A Portrait of a Generation at the Hole

Dash Snow's portrait of Kunle Martins at the Hole Gallery's "Portrait of a Generation"

There was a bodyguard inside the Hole gallery on Thursday night next to a velvet rope. A large sculpture of Mickey Mouse with a large and erect penis stood on one side of him. On the other side was what looked like one of the coin-operated children’s rides you might see outside of a Rite-Aid, but it was in the shape of a large pink penis. Once the guard lifted the rope, you could walk into Andre Saraiva’s exhibition, “Andrepolis.” A pinkish haze hung in the air, through which a miniature city of Art Deco-styled sculptures of buildings glowed blue, pink and purple, decked with delicate Edison lights on top. Neon lights flashed above their tiny doors, denoting which city each building represented—apropos for a nightlife impresario and artist whose Le Baron club has venues in Paris, Tokyo and New York.

“It’s kind of like Disney World, artist-style,” said Berndt, a German sculptor. He looked thoughtfully at a stream of young people walking out of Mr. Saraiva’s exhibition and back into the main gallery. We were standing by a white egg that was affixed to the wall. It was part of “Portrait of a Generation,” a group show of more than 100 portraits of artists done by other artists. This egg portrait had no label.

“It’s like the ’80s,” Berndt continued. He had longish white hair and was wearing a dark smoking jacket, a white scarf and matching white-framed Ray-Ban glasses. “But everyone here is rich. People who show here are children of celebrities.” He smiled and then looked closely at the egg. “How did they get this on?”

A group of very young men rushed up and one popped his head over our shoulder.  “You could say it’s original,” he said looking at the egg, disdainfully. “But I think it’s lazy.”

Next to the egg was a black and white photograph of Terence Koh kneeling by a cone-shaped pile of salt from the performance he did at Mary Boone last year. A red smile was drawn onto the image and a cigarette was stuck between those lips. All of this was placed in a box with a Perspex window.

The egg, we learned later, was a portrait by Mr. Koh of the artist collective known as the Bruce High Quality Foundation. The cigarette-bedecked image was their portrayal of him.

Later, by the front window, we met a young man, one of the members of the Bruce High Quality Foundation. His arm was in a sling and he seemed very tall.

How long did it take them to make the Koh portrait? “I dunno,” he said, looking down at us through half-closed lids. He looked around the room and back down at us and smiled. “An hour? A day?”

Walking through the steamy gallery, we came across a portrait by the late Dash Snow that shows him and Kunle Martins embracing, their arms bare and tattooed. A woman came up with her friends and bumped us out of the way. “That’s nice, I like that,” she said to her friends. We walked over to another portrait—an animated GIF image moving on a screen—and were soon bumped out of the way by another woman, this one in a red suede skirt taking video with her iPhone. Sky Ferreira glided by like a wood sprite who had lost her way, her hair sculpted into a gentle tangle.

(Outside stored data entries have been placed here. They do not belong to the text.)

Simulation summary

| Crystal | Space group | Method | Remark | Result |
|---|---|---|---|---|
| Pt1 Se1 Sr2 | P4/mmm | TASK | doubtful | hole mass (harmonic mean over directions) 0.580 m_e |
| F6 K1 La1 Pb1 | P3 | r2SCAN | - | lowest optical phonon at the zone centre (negative if imaginary) 16.19 cm⁻¹; mean electronic relative permittivity 2.738; long-wavelength refractive index (mean over directions) 1.655; birefringence (extraordinary less ordinary index) 0.034 |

First-principles data

Q: What does DFT-r2SCAN give for a P-for-C substitution (P_{C}) (site 3 of 10) in TiSiC2 [No. 8] (1 in every 20 substituted)?
A: The net spin moment of the cell is 1 μB and the largest spin moment on one atom is 0.111 μB.

Task: estimate the DFT-PBEsol result for a Ga-for-Si substitution (Ga_{Si}) (site 2 of 2) in Pd2Si (palladium silicide) [No. 189] (16.7% Ga doping).
Answer: density of states within about 0.4 eV of the Fermi level 0.292 states/eV per atom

Simulation summary

Calculations on the IrZr2(211) surface in I4/mcm (outermost layer Ir, subsurface Zr) with r²SCAN yield a specific surface energy of 1.89 J m⁻².

With r²SCAN, we obtain for the InAuZr(100) surface in F-43m (outermost layer half a plane of Au, subsurface ZrIn) a specific surface energy of 1.74 J m⁻².

With r2SCAN+rVV10, we obtain for the BiAsSe(010) surface in C2/m (outermost layer BiAsSe, subsurface BiAsSe) a specific surface energy of 0.33 J m⁻².

With r²SCAN, we obtain for the chondrodite Mg5Si2O8F2(001) surface (outermost layer O, subsurface MgO) a specific surface energy of 1.67 J m⁻².

With r2SCAN+rVV10, we obtain for the (10-1) surface of C13H13AgN4O3S in P-1 (ending in 2 H over C2H and C3H) a specific surface energy of 0.13 J m⁻².

Calculations on the (111) surface of L12 Cu3Al in Pm-3m (ending in Cu3Al over Cu3Al) with r²SCAN yield a specific surface energy of 1.47 J m⁻².

With r²SCAN, we obtain for the Ru6WSc5(010) surface in Cmmm (outermost layer 2 Sc, subsurface 2 Ru) a specific surface energy of 2.07 J m⁻².

With r²SCAN, we obtain for the InPd5P(112) surface in P4/mmm (outermost layer 2 Pd, subsurface PdInP) a specific surface energy of 1.37 J m⁻².

Calculations on the (010) surface of SrCo2(PO4)2 in P-1 (ending in O over Co) with r2SCAN+U yield a specific surface energy of 0.53 J m⁻².

With r²SCAN, we obtain for the (100) surface of MgGe2O5 in C2/c (ending in O over O and MgGe2O) a specific surface energy of 0.64 J m⁻².

Calculations on the (0001) surface of Li2ZrF6 in P-31m (ending in half a plane of Li over 3 F) with r²SCAN yield a specific surface energy of 0.56 J m⁻².

Calculations on the δ-SnAu(0001) surface in P63/mmc (outermost layer half a plane of Sn, subsurface Au) with r²SCAN yield a specific surface energy of 0.84 J m⁻².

Task: estimate the DFT-r2SCAN result for Fe6Ge2B [P-62m].
Answer: enthalpy of formation -0.1 eV/atom

Task: estimate the r2SCAN+rVV10 result for Sr4PI5 [C2/m].
Answer: enthalpy of formation -1.8 eV/atom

First-principles data

Q: What does PBE give for LiNi₆AsP₃ [P6̄m2, No. 187]?
A: The net moment is 0.00 μB/atom.

Q: What does PBEsol give for Ga₃Al₂Sb₅ [R3m, No. 160] (+1.5% uniaxial strain along [1-100])?
A: The energy relative to the unstrained cell is 1.498 meV/atom and the uniaxial stress, positive in tension is 1.172 GPa.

Computed values

Formula  Space group  Case  Method  Mean distance to the nearest neighbour [Å]  Distance between the film's outermost nuclei [Å]  Shortest distance between two atoms [Å]
MgCd2SeTe2  P3m1  (11-20) surface, 4.5 Å film  DFT-PBE  2.669  3.015  2.516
ZrS2, isolated sheet, ε_biax = +1.5% in plane; HSEsol; computed band gap: 2.19 eV
tetragonal In2CdSiO6 (No. 123); DFT (PBE); computed band gap: 0.00 eV
hexagonal ordered InSe0.5S0.5 (No. 187); HSE06@PBE; computed band gap: 1.09 eV
monoclinic InLiBr2I2 (No. 10), (100) biaxial strain, ε = +2%; HSE06@PBE; computed band gap: 2.30 eV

In another gallery, Mr. Saraiva had his arm around Aurel Schmidt and they were looking at a photograph that she took of her husband, Donald Cummings, lead singer in the band the Virgins. He was in a blonde wig, glasses and a white T-shirt, and sitting on a stool in a studio with his penis exposed. “It’s a portrait of my husband dressed like me,” she said. “I took it. I also did my portrait.” She let out a laugh. “I did them both!”

Mr. Saraiva grabbed our hand and led us through the room to the back of the gallery to show us a small painting of brightly colored buildings.

“This is my portrait of Glenn O’Brien,” said Mr. Saraiva, pensively. The buildings in pinks, blues and purples were named after people—“Blondie,” “Richard Prince,” and “Gina.” It was a humble 2-D version of the flashing, glowing, psychedelic room next door. “I always did these drawings of imaginary cities,” he said. “So I wanted to make it real, to make it happen.”

Then someone caught his eye and he held our hand tightly as he looked toward them. Moving away, he slowly let go of our hand and turned to flash us a warm smile before gradually walking into the crowd.